I'm trying to extract text from a pdf, but I get the following:

Unable to extract PDF content -> Unable to end a page -> I regret that I couldn't find an OCR parser to handle image/ocr-png.Please set the OCR_STRATEGY to NO_OCR or configure yourOCR parser correctly

My configuration looks like this:

---
name: "ocr_docs"
fs:
  url: "C:\\Users\\Documents\\docs2ocr"
  update_rate: "15m"
  excludes:
  - "*\\~*"
  json_support: false
  filename_as_id: false
  add_filesize: true
  remove_deleted: true
  add_as_inner_object: false
  store_source: false
  index_content: true
  attributes_support: true
  raw_metadata: true
  xml_support: false
  index_folders: true
  lang_detect: false
  continue_on_error: false
  ocr:
    language: "eng"
    enabled: true
    pdf_strategy: "ocr_and_text"
    path: "C:\\Program Files\\https%3a%2f%2fmirrors.163.com%2fcygwin%2f\\x86_64\\release\\tesseract-ocr\\tesseract-ocr-5.3.3-1\\usr\\bin"
    data_path: "C:\\Program Files\\https%3a%2f%2fmirrors.163.com%2fcygwin%2f\\x86_64\\release\\tesseract-ocr\\tesseract-ocr-5.3.3-1\\usr\\share\\tessdata"
  follow_symlinks: false
elasticsearch:
  nodes:
  - cloud_id: "cloud_id"
  username: "username"
  password: "password"
  bulk_size: 100
  flush_interval: "5s"
  byte_size: "10mb"

I'm using fscrawler-distribution-2.10-20231023.160816-291

Welcome!

I think you should find a more recent build than "20231023".
The latest I can see is fscrawler-distribution-2.10-20240213.145447-315.zip.

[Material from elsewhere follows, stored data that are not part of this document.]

First-principles data

Task: estimate the RS-DDH result for Al substituting for Si in Cu2SiO3 (Cmc21) (1 in 6).
Answer: computed widest gap near the Fermi level 2.482 eV, computed gap between filled and empty levels 0.491 eV, net spin moment of the cell 1 μB and largest spin moment on one atom 0.233 μB

Task: estimate the HSE06 result for Sc₃SiSe₂(010) (C2/c, no. 15) (5.7 Å thin film) (remark: doubtful: it includes the strain energy of another functional's geometry).
Answer: surface energy 1.6 J/m2

Q: What does PET-OMat-S (machine-learned potential) give for ordered In₀.₂Ga₀.₈P (I-4m2, no. 119)?
A: The bulk modulus is 72 GPa.

Task: estimate the r2SCAN result for the (010) surface of V3Se4 (C2/m) (8.3 Å film) (remark: not the ground state).
Answer: largest spin moment on one atom 2.312 μB

Q: What does r2SCAN+D3(BJ) give for the (11-20) face of FrKCl₂ (francium potassium chloride) (R-3m, no. 166) (7.0 Å thin film)?
A: The computed smallest direct gap is 4.506 eV.

Q: What does rev-vdW-DF2 give for a sheet of HfVS2Te2 (P2/m) (2 layers)?
A: The mean distance to the nearest neighbour is 2.547 Å, the height between the outermost atoms is 10.31 Å and the mean spacing of the layers is 6.430 Å.

Task: estimate the LDA result for Se substituting for Te in Mg3HgTe4 (P-43m) (1 in 16) (remark: doubtful: it includes the strain energy of another functional's geometry).
Answer: substitution energy -0.5 eV

Q: What does HSE06 give for Ca₂AuO₂Cl (R-3m, no. 166)?
A: The lattice constant a is 3.764 Å, the lattice constant c is 27.96 Å, the density is 5.004 g/cm³, the mean distance to the nearest neighbour is 2.255 Å and the mean distance from Ca to its 3 nearest neighbours is 2.249 Å.

Q: What does r2SCAN give for the Mg-La-Ag compound MgLaAg (P-62m, no. 189)?
A: The density of states within about 0.4 eV of the Fermi level is 0.889 states/eV per atom.

Q: What does PBEsol give for FeAs4 (C2/m)?
A: The density of states within about 0.2 eV of the Fermi level is 0.086 states/eV per atom, the shear modulus (Hill average) is 76.45 GPa, the Young's modulus (Hill average) is 187.6 GPa, the Poisson's ratio (Hill average) is 0.227, the longitudinal speed of sound in a polycrystal is 5.706 km/s and the transverse speed of sound in a polycrystal is 3.392 km/s.

Task: estimate the PBEsol+DMFT result for the Ti-Pd compound Ti₃Pd₅ (P4/mmm, no. 123).
Answer: largest lasting moment of a d shell in the paramagnet 0.199 μB and largest instantaneous moment of a d shell 1.609 μB

Q: What does HSE06+D3 give for ordered Hf₀.₇₅Zr₀.₂₅S₂ (R-3m, no. 166)?
A: The energy of mixing from HfS2 and ZrS2 in the R-3m structure is 0.831 meV/atom.

Q: What does HSE06 give for the (110) face of Y-Ag-Al compound YAg₂Al (Fm-3m, no. 225) (4.8 Å thin film) (remark: doubtful: it includes the strain energy of another functional's geometry)?
A: The surface energy is 1.0 J/m2.

Task: estimate the r2SCAN result for AgSnSiAs₃ (P1, no. 1).
Answer: transverse speed of sound in a polycrystal 2.281 km/s and elastic Debye temperature 260.2 K

Q: What does PET-OMAD-S (machine-learned potential) give for Ag2HgGeTe4 (I-4)?
A: The bulk modulus is 44 GPa.

Task: estimate the HSE06 result for a neutral Ga vacancy (site 4 of 7) in Ga7AlAs7Sb (R3m) (48-atom cell, from the pure elements) (remark: doubtful: it includes the strain energy of another functional's geometry).
Answer: formation energy 4.1 eV

Q: What does HSE06 give for a neutral Ga vacancy defect (VGa) (5-fold site) in ordered SrAu₂Ga₁.₅Al₀.₅ (P-4m2, no. 115) (periodic cell with 30 atoms)?
A: The density of states within about 0.4 eV of the Fermi level is 0.379 states/eV per atom.

Task: estimate the PBEsol result for Ta substituting for Ti in Ti2ZnN (P63/mmc) (1 in 16).
Answer: substitution energy 0.9 eV

Task: estimate the rev-vdW-DF2 result for Cr3WMo2C6 (P3m1).
Answer: density of states within about 0.4 eV of the Fermi level 0.307 states/eV per atom

Task: estimate the MACE-MPA-0 (machine-learned potential) result for MgPb₃TeS₂Se (P1, no. 1).
Answer: formation energy -0.6 eV/atom

Task: estimate the PBEsol result for YSi (Cmcm).
Answer: elastic Debye temperature 450.5 K

Task: estimate the r2SCAN result for a vanadium-for-U substitution in Cs₂US₄ (cesium uranium sulfide) (I4/mmm, no. 139) (substituted fraction x = 1/5).
Answer: net spin moment of the cell 1 μB and largest spin moment on one atom 0.221 μB

Q: What does HSEsol give for the Nb-Mo compound Nb₃Mo₅ (Im-3m, no. 229)?
A: The density of states within about 0.4 eV of the Fermi level is 0.459 states/eV per atom.

Q: What does HISS give for ZnAlPS(11-20) (R3m, no. 160) (9.6 Å thin film)?
A: The electron affinity is 3.8 eV.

But I don't think that will fix your problem. Could you share your PDF document so I can try it out? If you can't share it publicly, you can send me a private message.

Thank you! I sent you a dm with the pdf doc. Please let me know if more information is needed

So I tried your document and was able to get its content. Something like *** 18 de septiembre de 2013 *** (skipping the rest)...

May be this does not work on windows or that was caused by an old build of FSCrawler?

Could you try with the most recent build?
If this does not work, could you try with the FSCrawler Docker images?

I tried that build and didn't work. However, it worked after using the FSCrawler Docker images. Thanks for the help :grinning:

This topic was automatically closed 28 days after the last reply. New replies are no longer allowed.